Last out-of-state Idaho inmates returned to Idaho lockups

Idaho's state Department of Correction says it's brought back 188 inmates who were being housed in a private prison in Oklahoma, and that completes the job - Idaho now has no more inmates housed out of state due to overcrowding. It's been four years since the state could say that. “This is a milestone for the department and something the people of Idaho can truly celebrate,” said Brent Reinke, state corrections director. “We’re saving taxpayer dollars, and in the long run, making our communities safer.” Click below to read the department's full announcement.

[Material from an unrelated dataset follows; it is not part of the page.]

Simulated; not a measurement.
{"formula": "Ca2Ce3PuN6", "space_group": "C2/m", "property": "plasma frequency and Fermi velocity", "method": {"name": "r²SCAN", "program": "The DFT code and BoltzTraP2 26.3.1", "known_error": "In our tests on 28 metals, its plasma frequencies missed the measured ones by 13% in the median and were mostly too high, most of all in the magnets Fe and FeSn, at 1.7 and 2.6 times the measured."}, "notes": ["BoltzTraP2 interpolated the bands from 904 irreducible k-points. The sums over the Fermi surface are at 300 K, without spin–orbit coupling. The plasma frequency is Drude's, unscreened. All electrons are taken to have one mean free path λ, which isn't calculated. Correlations that make electrons heavier are left out.", "In reality an actinide's 5f bands are much changed by spin–orbit coupling and by correlation, which are left out, so these figures are only a rough guide wherever those bands reach the Fermi level.", "These are the figures of the magnetic order that is given, and can change much with that order.", "Where Ce's 4f states lie at the Fermi level, their correlation can make the real velocity and plasma frequency far lower.", "The remaining notes are on the crystal's structure and ground state.", "r²SCAN leaves the 4f electron of trivalent Ce at the Fermi level, which can make an insulator a metal. A partly filled 4f shell has several states in r²SCAN, and a calculation can end in one that is up to 0.1 eV per atom above the lowest.", "A partly filled 5f shell has several states in r²SCAN, and a calculation can end in one that is up to 0.1 eV per atom above the lowest, with another gap and another ranking of the magnetic orders. In our tests, r²SCAN's volumes for metals with moments on plutonium ran from 6% too small to 10% too large.", "The ground state's moments on plutonium are the spins alone, without the orbital moments that spin–orbit coupling brings. The real moments on plutonium, and their order, may be quite different, and in many such metals they vanish.", "DFT can miss strong correlation in the 5f bands of plutonium, so the real states at the Fermi level may be quite different.", "r²SCAN can give a metal moments that are too large, or that the real one lacks, and can choose the wrong order."], "structure": {"cell": {"a": 6.166, "b": 10.673, "c": 6.133, "beta": 109.52}, "sites": [["Ca", "4g", 0, 0.1663, 0], ["Ce", "2c", 0, 0, 0.5], ["Ce", "4h", 0, 0.3325, 0.5], ["Pu", "2b", 0, 0.5, 0], ["N", "4i", 0.272, 0, 0.263], ["N", "8j", 0.245, 0.3426, 0.2625]], "relaxed_in": "r²SCAN", "starting_structure": "a calculated one from the Alexandria database"}, "values": {"plasma_frequency_eV": 0.91, "rms_fermi_velocity_1e5_m_per_s": 0.79, "resistivity_times_mean_free_path_1e-16_ohm_m2": 54.1, "lowest_plasma_frequency_eV": 0.82, "highest_plasma_frequency_eV": 1.01, "resistivity_times_mean_free_path_along_best_axis_1e-16_ohm_m2": 38.4, "resistivity_times_mean_free_path_along_worst_axis_1e-16_ohm_m2": 71.2, "spin_polarisation_of_current_percent": 98}, "ground_state": {"method": "r²SCAN", "program": "dft", "energy_above_hull_meV_per_atom": 14, "magnetic_order": "ferromagnetic"}, "notes_on_the_results": {"notes": ["The plasma frequency is 1.01 eV at 8° from the normal to the ab plane, 0.88 at 8° from a and 0.82 along b, with a root mean square of 0.91.", "The resistivity times λ is 38.4 × 10⁻¹⁶ Ω m² at 9° from c, 65.0 at 9° from the normal to the bc plane and 71.2 along b, with a harmonic mean of 54.1.", "The mean plasma frequency is 0.90 eV for the majority spin and 0.09 eV for the minority spin, which add in squares. In these sums the two spins have 0.80 and 0.00 states per eV and atom. With one relaxation time, the current's spin polarisation is 98%, in favour of the majority spin."]}, "run_times": {"this_property": ["r²SCAN single point with band energies, 6 runs (12 atoms, 8×8×8 k-mesh, spin-polarised): from 1.9 min (bands at 320 k-points) to 3.2 min (bands at 452 k-points) on 16 vCPUs (Intel Xeon), summing to 16 min.", "BoltzTraP2, band interpolation and Boltzmann transport, 3 runs (12 atoms, 8 bands): from 4 s (129 irreducible k-points) to 6 s (904 irreducible k-points) on 4 vCPUs, summing to 14 s.", "Together these used 4.4 vCPU-hours."]}}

Idaho Department of Correction
News Release

July 10, 2009

Idaho Completes Return of Out-of-State Inmates

BOISE – The Idaho Department of Correction (IDOC) has completed the
transport of 188 inmates from an Oklahoma prison to Idaho, signaling an
end to the department’s four-year practice of renting out-of-state
beds to ease overcrowding.

“This is a milestone for the department and something the people of
Idaho can truly celebrate,” said IDOC Director Brent Reinke.
“We’re saving taxpayer dollars, and in the long run, making
our communities safer.”

The return of the inmates is made possible, in part, by the opening of
628 new beds at Idaho Correctional Center (ICC).  It will cost $40.00 a
day to house one inmate at ICC versus $61.53 at North Fork Correctional
Facility (NFCF) in Sayre, Oklahoma. As a result, IDOC will save $1.4
million in Fiscal Year 2010.

In addition to the savings, the money that is spent on incarceration
will help create new jobs for Idahoans. Corrections Corporation of
America, which operates ICC, says it has hired 103 people as a result of
the increase in the facility’s inmate population

“It’s wonderful to see this money being put to work right here in
Idaho creating jobs and helping fuel our economy instead of flowing out
of state,” said Idaho Board of Correction Chair Robin Sandy.

Three hundred four of the new beds at ICC were created by converting a
warehouse into a housing unit. The conversion cost $4.7 million, far
less than the estimated $12.5 million needed to build a new, standalone
facility of comparable size.

The removal of the inmates from NFCF began on June 21st.  It culminated
with today’s arrival of 40 inmates at Idaho State Correctional
Institution south of Boise. All of the inmate transports were done by
bus.

“This was a huge logistical undertaking that has quietly played out
over the past three weeks,” Director Reinke said. “I’m very proud
of the correctional professionals who made sure the operation went off
without a hitch.”

IDOC started sending inmates out of state on October 25, 2005.